The Siyyuma as a Scholastic Practice in the Light of Syriac Christianity

Noah Bickart
Department of Judaic Studies, Yale University

In Talmudic passages which date from the end of the Talmudic period and in Geonic literature, the term siyyuma denotes a specific scholastic practice in which traditions were arranged for memorization and promulgation.

This term has analogs both in early sources and later layers. In those which date from Amoraic disciple circles, an analogous term was used to indicate the process by which different reports of statements could be combined to achieve a more authoritative version of a tradition. Later, the anonymous voice of the Talmud uses the term tistayem to repair "broken" disputes between contemporary amoraim in which the names of the tradents and their positions are known but in which the connection between the two has been severed.

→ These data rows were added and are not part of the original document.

Relaxed structures: amorphous Zn53Ga38Hf9 oxide

A learned potential made each cell by melting and quenching, and DFT then relaxed it at 0 K.

A cell of the glass, with its volume free (Ga16Hf4O55Zn23), relaxed in r2SCAN+rVV10:
98
Lattice="10.6059 0 0 0 10.6059 0 0 0 10.6059" pbc="T T T"
O 4.082 8.402 0.007
O 2.064 0.223 0.051
Zn 8.201 6.011 0.228
Zn 2.459 6.052 0.249
O 6.262 6.479 0.21
Ga 10.45 7.922 0.331
Zn 1.111 3.557 0.37
Ga 3.466 1.326 0.75
O 6.543 9.791 0.696
Zn 8.898 2.94 0.829
O 9.808 9.783 0.778
O 10.519 1.984 0.983
O 9.614 6.673 1.345
O 7.084 2.263 1.406
O 1.452 8.312 1.366
O 2.576 2.723 1.488
O 1.154 5.116 1.476
Zn 4.948 8.978 1.722
O 3.603 6.045 1.804
Ga 5.472 6.154 1.862
O 4.373 0.358 2.109
Zn 6.49 0.598 2.068
O 8.874 4.24 2.296
Zn 0.434 9.519 2.497
Zn 0.971 2.159 2.7
Zn 2.689 4.37 2.672
O 5.77 4.598 2.737
Zn 2.495 7.392 2.796
O 5.959 7.67 2.853
Zn 7.349 3.46 2.996
Hf 10.158 5.551 3.004
O 1.506 0.373 3.257
O 3.699 8.736 3.53
Ga 3.303 10.544 3.636
O 0.702 3.752 3.722
O 7.33 10.473 3.658
O 1.105 6.665 3.928
O 8.894 7.132 3.859
Ga 8.182 8.833 4.055
O 3.426 3.49 4.211
O 10.035 9.43 4.184
O 9.388 1.902 4.417
O 6.582 2.665 4.579
Hf 5.183 4.251 4.726
O 3.886 6.09 4.781
Hf 5.202 7.632 4.783
Zn 0.098 0.42 4.912
Ga 7.726 1.248 4.9
O 9.516 5.054 5.092
O 3.659 0.703 5.215
Zn 10.595 7.742 5.162
O 6.242 5.888 5.312
Zn 2.106 5.743 5.387
Hf 10.359 3.342 5.541
O 7.093 8.362 5.494
Zn 8.099 6.256 5.58
Zn 2.744 2.443 5.653
O 0.94 1.626 6.059
O 4.624 8.929 6.218
O 8.104 0.336 6.48
O 1.506 4.234 6.452
O 1.644 7.314 6.58
O 5.001 3.779 6.708
O 9.575 7.898 6.847
Zn 6.566 9.699 6.85
Ga 3.889 10.592 6.931
O 9.215 2.876 7.284
Zn 3.36 7.677 7.407
O 3.172 1.764 7.54
O 5.533 0.727 7.631
O 7.578 5.733 7.641
Ga 5.803 5.156 7.729
Ga 0.362 7.345 7.929
Ga 8.885 1.159 7.955
Zn 1.338 1.61 8.021
O 4.96 6.762 8.034
Zn 8.053 7.601 8.005
Ga 4.756 2.459 8.184
O 3.047 9.493 8.196
Ga 1.473 4.735 8.261
Zn 8.904 4.467 8.367
O 10.459 5.651 8.508
O 10.511 0.54 8.693
O 6.622 8.873 8.745
O 2.592 5.966 9.018
O 5.448 3.931 9.127
O 1.251 3.173 9.172
O 0.911 8.275 9.442
Zn 5.959 0.186 9.532
O 7.959 0.642 9.488
Ga 5.45 7.63 9.581
O 8.802 7.884 9.826
Ga 2.503 9.155 9.931
O 4.752 1.613 10.084
O 8.176 4.177 10.144
Ga 8.115 9.545 10.335
Ga 0.198 0.526 10.504
Zn 6.338 3.235 10.583

A cell of the glass, with its volume free (Ga16Hf4O55Zn23), relaxed in r2SCAN+rVV10:
98
Lattice="10.4788 0 0 0 10.4788 0 0 0 10.4788" pbc="T T T"
O 2.315 3.588 0.166
O 1.545 0.83 0.384
Zn 8.283 3.183 0.413
Hf 2.977 5.57 0.652
O 6.832 1.989 0.83
O 3.671 9.443 0.814
Ga 0.977 2.469 0.922
O 4.691 4.493 1.026
Ga 1.82 9.575 0.958
Ga 9.821 6.029 1.225
Zn 5.134 7.914 1.199
Zn 7.857 0.334 1.47
O 6.29 9.593 1.493
O 1.154 5.809 1.616
O 8.644 4.669 1.703
Zn 5.541 2.912 1.844
O 6.244 6.462 1.909
O 9.048 7.523 2.035
Ga 4.732 10.355 2.051
O 3.653 6.689 2.259
O 0.376 3.057 2.533
O 1.399 8.801 2.586
O 4.575 1.546 2.81
O 9.229 0.241 2.887
Ga 4.925 5.407 2.988
Ga 7.478 7.256 2.996
Zn 10.025 8.896 2.987
Zn 2.013 7.06 3.233
O 1.739 0.911 3.268
O 6.175 3.977 3.35
Ga 7.981 4.285 3.381
Zn 1.309 4.432 3.612
O 3.372 4.264 3.661
Zn 2.978 2.318 3.827
O 4.347 9.697 3.787
Hf 0.007 1.627 3.978
O 6.688 8.488 4.094
Zn 2.358 9.731 4.125
O 8.035 5.946 4.295
O 8.877 3.061 4.411
Zn 7.964 9.913 4.411
O 0.753 6.057 4.472
Ga 5.095 0.771 4.681
O 6.888 1.025 4.696
O 5.234 6.148 4.782
O 2.96 7.842 4.923
O 9.483 8.577 4.908
O 1.29 2.884 5.069
Hf 4.98 8.175 5.32
Zn 4.451 4.164 5.442
Zn 9.639 6.633 5.447
O 9.409 0.763 5.591
O 4.147 2.08 5.632
Ga 7.992 2.082 5.731
O 1.519 10.152 5.826
Ga 6.921 5.858 5.894
Zn 1.974 6.478 5.952
O 4.878 10.082 6.241
O 6.251 4.149 6.32
O 2.893 4.887 6.648
O 6.486 7.541 6.621
Hf 10.217 9.593 6.578
Ga 1.718 3.348 6.778
O 8.596 5.794 6.886
Zn 2.574 8.936 6.928
O 0.856 7.752 7.096
Ga 4.144 1.002 7.335
O 3.945 7.562 7.349
O 7.808 2.214 7.533
O 0.168 3.645 7.667
O 2.695 2.24 7.941
O 8.865 8.8 7.94
Ga 6.376 3.423 8.039
O 0.057 0.435 8.134
Ga 3.715 5.926 8.141
Ga 7.111 8.297 8.2
O 3.192 10.147 8.365
Zn 9.55 2.098 8.454
O 5.281 1.928 8.617
O 4.852 4.595 8.728
Ga 8.426 5.71 8.7
Zn 1.733 0.793 8.931
O 6.012 9.54 8.92
Zn 0.765 7.279 8.963
O 2.128 5.841 9.214
Zn 4.29 8.771 9.222
Zn 0.697 4.393 9.334
Zn 3.781 3.074 9.43
O 7.454 4.234 9.373
O 7.184 6.879 9.4
Zn 6.668 0.746 9.554
Zn 9.682 9.678 9.574
O 9.92 5.966 9.795
O 8.508 0.507 10.124
O 4.265 6.932 10.093
O 10.085 2.94 10.228
O 0.733 8.703 10.223
Zn 5.996 5.579 10.321

A cell of the glass, with its volume free (Ga18Hf4O59Zn24), relaxed in r2SCAN+rVV10:
105
Lattice="10.7688 0 0 0 10.7688 0 0 0 10.7688" pbc="T T T"
O 5.365 9.079 0.126
O 8.798 9.081 0.125
Zn 8.627 7.124 0.205
O 1.577 4.987 0.25
O 3.795 3.565 0.356
Ga 1.657 6.828 0.365
Hf 8.869 0.452 0.453
Zn 8.371 4 0.638
O 9.498 5.486 0.595
Ga 1.712 0.685 0.699
O 3.175 10.323 0.821
Zn 5.177 7.287 0.935
O 0.151 10.478 0.927
Zn 5.335 0.344 1.006
Ga 5.526 3.789 1.02
Ga 2.245 3.852 1.544
O 7.22 0.07 1.649
O 7.218 7.332 1.7
O 5.311 5.489 1.753
O 1.766 2.065 1.873
O 0.721 7.339 1.85
O 5.402 2.149 2.057
O 7.314 3.976 2.241
O 9.228 1.54 2.308
Zn 10.37 5.837 2.376
Zn 0.37 9.13 2.432
Zn 7.749 9.091 2.363
Zn 3.332 9.348 2.467
Zn 7.244 1.991 2.723
O 4.265 7.601 2.71
Zn 0.076 2.505 2.766
O 0.679 4.305 2.821
Ga 7.154 5.78 2.801
O 3.311 4.134 3.063
Ga 4.133 5.781 3.323
O 9.463 9.593 3.298
O 4.862 10.081 3.471
O 8.845 6.041 3.612
Zn 4.343 2.577 3.65
O 1.872 9.184 3.65
Ga 9.365 0.566 4.018
Ga 5.455 8.25 4.029
O 0.224 1.276 4.328
O 5.886 6.177 4.261
O 7.135 8.962 4.333
O 7.666 1.413 4.566
Zn 1.589 4.527 4.562
O 2.76 6.136 4.597
O 3.366 1.342 4.795
Zn 9.271 8.597 5.006
Ga 4.076 10.401 5.14
O 0.107 7.468 5.24
Hf 2.077 7.91 5.219
O 5.032 3.662 5.27
Ga 7.1 10.539 5.33
Ga 9.459 6.042 5.37
Ga 1.613 1.141 5.481
O 4.327 8.359 5.494
O 10.548 4.667 5.611
Ga 5.938 5.15 5.877
O 8.927 10.377 5.882
O 1.73 3.038 5.952
O 2.429 9.969 6.032
O 8.32 7.235 6.172
O 5.562 10.765 6.226
Zn 7.726 2.691 6.286
Zn 3.742 2.837 6.446
O 7.507 4.597 6.68
Ga 0.064 3.344 6.825
O 9.452 2.094 6.999
O 0.912 0.742 7.219
O 2.322 7.207 7.18
Zn 5.173 8.173 7.259
Ga 9.885 0.211 7.437
O 5.336 6.194 7.368
O 3.687 1.258 7.748
O 6.548 2.017 7.67
Zn 3.381 5.788 7.713
Ga 8.355 8.011 7.817
Ga 2.468 10.547 7.846
O 9.978 8.943 7.91
O 6.838 9.156 7.955
O 3.606 4.007 8.087
Zn 0.867 7.884 8.096
Hf 5.694 0.337 8.332
O 4.2 9.532 8.377
Zn 6.838 5.292 8.55
O 0.206 3.884 8.567
O 7.857 6.843 9.17
O 9.912 0.385 9.309
Zn 7.407 2.397 9.33
O 1.796 9.517 9.256
Zn 10.667 2.19 9.394
Hf 3.456 2.571 9.446
O 7.263 0.386 9.758
O 0.338 7.182 9.808
O 1.741 1.7 9.909
Zn 10.722 5.197 9.858
O 4.844 1.225 10.014
Zn 7.037 9.134 9.993
Zn 10.643 9.322 9.953
Ga 3.554 9.12 10.111
O 6.633 4.043 10.179
O 8.992 2.434 10.532
O 3.338 7.361 10.651

A cell of the glass, with its volume free (Ga16Hf4O55Zn23), relaxed in r2SCAN+rVV10:
98
Lattice="10.6089 0 0 0 10.6089 0 0 0 10.6089" pbc="T T T"
O 5.037 7.168 0.207
Hf 6.239 0.816 0.376
Zn 7.374 3.743 0.358
O 2.656 9.144 0.366
Zn 9.527 5.253 0.638
Ga 6.905 7.143 0.552
O 1.971 2.367 0.904
O 9.551 3.364 0.944
Hf 1.076 7.904 0.853
O 4.318 1.414 1.065
O 7.583 5.525 1.262
O 6.932 2.287 1.478
Zn 1.694 0.304 1.661
O 10.521 6.453 1.682
O 3.844 4.707 1.778
O 7.659 7.938 2.078
O 0.425 9.289 2.134
O 5.808 10.301 2.057
Ga 2.67 3.352 2.289
O 2.359 7.152 2.467
Zn 10.105 3.071 2.793
Ga 4.462 0.853 2.866
O 8.41 0.159 2.953
O 1.181 4.163 3.025
Ga 7.091 9.391 2.996
O 3.068 10.248 3.03
Ga 1.026 5.975 3.072
Zn 7.594 6.215 3.078
O 0.435 1.33 3.167
Zn 4.366 5.908 3.238
O 5.059 7.644 3.22
Zn 7.583 1.938 3.253
Ga 3.446 8.479 3.354
Ga 10.123 10.315 3.368
O 3.405 2.315 3.651
O 8.54 3.501 3.9
O 5.849 1.421 4.281
Zn 1.604 1.889 4.617
O 0.409 6.471 4.699
O 6.98 9.331 4.823
O 4.381 4.933 4.897
O 7.36 6.006 4.901
O 10.262 9.329 4.949
Zn 4.85 3.002 5.013
O 2.836 8.157 5.102
Ga 1.04 8.069 5.353
Ga 6.098 0.101 5.632
Ga 8.234 4.196 5.595
O 1.449 3.394 5.894
Zn 7.542 7.767 5.873
Zn 0.44 5.054 6.037
O 1.27 0.654 6.141
Ga 5.599 5.74 6.118
O 4.402 10.408 6.339
O 6.545 4.036 6.427
O 5.75 7.493 6.64
Zn 4.101 8.47 6.571
O 9.039 2.748 6.707
Zn 3.059 4.349 6.668
O 9.247 5.323 6.747
Zn 2.959 1.155 6.807
Ga 10.14 9.721 6.801
O 4.253 2.634 6.87
Zn 0.28 2.085 7.069
O 0.769 8.365 7.167
O 6.829 0.317 7.32
O 8.688 8.463 7.338
O 1.712 5.584 7.429
O 4.564 5.262 7.715
O 9.89 0.403 8.03
Zn 8.193 1.495 8.058
Zn 4.919 0.375 8.215
Ga 9.232 4.128 8.215
Hf 5.632 3.618 8.275
Zn 1.958 7.245 8.267
O 3.289 8.602 8.414
Zn 7.199 9.354 8.61
O 2.975 0.877 8.817
O 0.205 3.2 8.794
Ga 9.282 7.345 8.772
O 7.701 3.311 8.953
Zn 1.41 4.681 9.131
O 9.722 5.637 9.34
Zn 1.82 10.038 9.277
O 5.359 1.927 9.42
O 3.214 3.796 9.534
O 7.653 7.716 9.614
O 5.501 9.797 9.711
O 10.5 8.371 9.828
O 7.897 0.263 9.927
Zn 9.65 10.211 9.966
O 5.763 4.619 10.053
Ga 4.171 8.622 10.067
Ga 3.377 2.06 10.199
O 2.157 6.383 10.175
O 0.639 0.421 10.542
Hf 4.013 5.389 10.521
Zn 0.18 2.3 10.551

A cell of the glass, with its volume free (Ga16Hf4O54Zn22), relaxed in r2SCAN+rVV10:
96
Lattice="10.5351 0 0 0 10.5351 0 0 0 10.5351" pbc="T T T"
O 2.229 8.542 0.322
O 3.076 3.507 0.437
O 3.809 6.373 0.433
Zn 1.213 3.862 0.631
Zn 8.848 3.608 0.728
O 8.497 0.71 0.798
Zn 0.039 1.163 0.875
O 2.767 0.687 1.014
O 5.261 1.626 1.081
O 0.126 9.786 1.185
O 8.323 5.436 1.298
Zn 2.305 6.682 1.58
Ga 5.98 8.03 1.644
Zn 9.863 6.605 1.727
O 10.353 2.814 1.836
O 0.9 5.421 1.926
Hf 6.929 1.21 2.022
Zn 3.567 2.356 1.964
O 4.399 8.874 2.004
O 7.02 9.574 1.999
Ga 8.96 9.698 2.055
O 7.707 3.037 2.299
Hf 2.368 9.652 2.296
Zn 6.829 4.841 2.747
O 6.532 6.781 2.907
O 9.244 8.055 3
O 1.903 7.826 3.06
O 0.992 0.106 3.424
O 8.728 0.596 3.396
Ga 9.263 2.511 3.46
O 2.762 3.054 3.506
Zn 1.121 4.306 3.479
Zn 5.278 9.777 3.585
O 6.185 1.018 3.925
O 5.451 4.046 3.874
O 3.491 10.296 3.936
Ga 7.813 7.464 4.119
Zn 1.575 1.73 4.365
Zn 3.762 4.597 4.532
O 0.095 3.044 4.573
Zn 2.49 7.07 4.733
O 6.724 8.934 4.713
Zn 0.282 9.371 4.655
O 7.966 2.897 4.812
Ga 6.073 2.69 4.948
Ga 7.783 10.527 4.968
O 1.956 5.217 5.051
O 8.181 6.214 5.359
O 4.265 6.573 5.417
O 1.82 8.626 5.736
O 9.234 9.532 5.654
Ga 3.062 10.035 5.688
Zn 5.467 8.037 5.95
O 1.862 0.808 6.067
O 4.702 2.232 6.177
O 7.234 0.997 6.459
Zn 0.692 4.687 6.45
Ga 8.448 2.727 6.56
O 4.672 9.793 6.576
O 6.878 3.887 7.008
Ga 7.566 5.667 6.988
Ga 5.497 0.828 7.14
O 9.485 4.158 7.21
Zn 4.311 6.093 7.33
O 9.707 1.511 7.43
Zn 3.426 3.038 7.444
O 1.508 3.174 7.493
O 0.433 6.42 7.525
O 6.183 7.006 7.451
Zn 1.535 7.95 7.52
Zn 9.301 9.966 7.491
Hf 1.241 1.203 7.933
O 3.227 7.412 8.248
O 4.305 4.471 8.377
O 3.185 1.179 8.532
O 0.647 9.643 8.451
Ga 9.946 3.132 8.752
Zn 6.372 3.39 8.818
O 8.188 5.966 8.782
Zn 6.571 8.411 8.817
O 7.962 9.671 8.766
O 5.828 1.413 8.904
Ga 10.033 6.096 9.025
Zn 7.798 0.874 9.487
O 8.236 2.804 9.535
O 0.534 1.905 9.729
O 4.845 9.38 9.667
O 10.418 4.521 9.92
Ga 3.719 7.926 9.91
Hf 4.226 0.656 10.125
Ga 4.195 4.726 10.226
Ga 0.535 8.888 10.154
Ga 7.249 5.837 10.38
O 10.133 7.348 10.396
O 6.026 4.445 10.47
O 6.39 7.425 10.508

A cell of the glass, with its volume free (Ga16Hf4O55Zn23), relaxed in r2SCAN+rVV10:
98
Lattice="10.6685 0 0 0 10.6685 0 0 0 10.6685" pbc="T T T"
Zn 1.052 7.421 0.011
O 6.218 7.804 0.074
O 8.197 2.62 0.159
Hf 4.251 0.659 0.47
O 5.073 5.262 0.736
O 0.529 9.165 0.707
O 2.359 3.961 0.82
Zn 7.382 1.189 1
O 0.023 6.194 1.044
O 8.135 5.638 1.094
O 4.008 9.469 1.134
O 7.991 10.046 1.11
Ga 6.449 6.36 1.165
Ga 0.699 1.809 1.253
Zn 4.373 3.551 1.338
Ga 8.764 3.917 1.328
O 2.493 1.256 1.608
O 10.583 3.439 1.687
O 2.574 6.576 1.657
O 5.695 1.178 1.877
Hf 1.259 5.093 2.121
Zn 9.279 6.749 2.252
Zn 3.034 8.298 2.301
Ga 0.094 9.594 2.406
O 10.435 0.785 2.541
Zn 7.478 9.156 2.746
O 6.705 7.299 2.824
O 7.995 3.563 2.981
O 9.435 8.495 3.127
O 4.621 3.145 3.242
O 1.741 9.53 3.334
Ga 2.543 0.568 3.364
O 10.191 5.53 3.627
Ga 5.739 1.277 3.738
O 2.075 4.944 4.004
O 3.972 8.098 4.006
Zn 6.429 3.988 4.114
O 6.567 10.134 4.142
Ga 5.516 7.071 4.205
O 4.093 0.662 4.321
Ga 9.075 4.24 4.344
Ga 10.519 1.327 4.368
Ga 3.694 4.234 4.457
O 1.671 1.636 4.585
O 5.145 5.363 4.554
O 6.679 2.214 5.031
Zn 10.022 8.613 5.021
Zn 4.781 9.636 4.972
Zn 0.747 5.9 5.141
O 9.902 2.849 5.163
O 9.891 10.563 5.229
O 7.78 4.95 5.44
Zn 2.582 8.335 5.39
O 0.84 7.708 5.764
O 5.926 7.832 5.863
Zn 7.247 9.358 5.868
Zn 2.9 1.811 6.149
O 3.535 3.731 6.234
O 8.813 8.592 6.537
O 3.513 9.775 6.527
Ga 7.294 1.758 6.728
O 0.534 4.868 6.817
O 3.105 6.947 6.849
Zn 0.024 2.881 6.935
O 6.538 0.097 7.028
Zn 2.496 5.132 7.11
Ga 7.209 4.946 7.167
Zn 9.665 10.349 7.168
Ga 4.897 7.12 7.29
O 9.049 1.574 7.54
O 4.397 1.714 7.5
O 1.566 2.017 7.698
O 6.767 3.204 7.791
O 5.512 5.435 7.763
Zn 1.62 7.964 7.93
Hf 4.757 10.433 7.982
O 8.45 5.801 8.195
Zn 8.857 7.703 8.222
O 0.585 9.774 8.261
Hf 4.742 3.432 8.37
Ga 10.246 5.401 8.362
O 5.167 8.495 8.455
Ga 1.531 0.575 8.818
O 0.071 7.096 8.837
O 3.093 4.566 8.894
O 8.495 9.361 9.148
O 10.5 3.803 9.206
Zn 9.281 2.26 9.336
O 3.198 0.116 9.407
Zn 1.659 3.562 9.694
O 2.709 7.431 9.652
O 5.809 0.02 9.901
Zn 10.075 9.844 10.058
O 0.286 1.189 10.191
O 4.567 2.582 10.23
Zn 4.323 8.296 10.257
Ga 7.064 9.35 10.295
Zn 3.386 5.783 10.572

Perhaps most importantly, parallels to these terms are found in the roughly contemporaneous literatures of Syriac speaking Christians which provide avenues for comparisons between these scholastic cultures which shared scripture, language and similar modes of study as worship.

The project of comparing the terminology of literary corpora which emanated from Jewish and Christian institutions provides a frame of reference for asking and answering broad questions about what it may have meant to promulgate religious ideas in literature within the Sassanian context in particularly scholastic centers.

This paper demonstrates the ways in which increasing sophistication in usage of these terms mirrors increasing academization during the Talmudic period. As such, evidence is marshalled in support of a more gradual model of the redaction of the Talmud.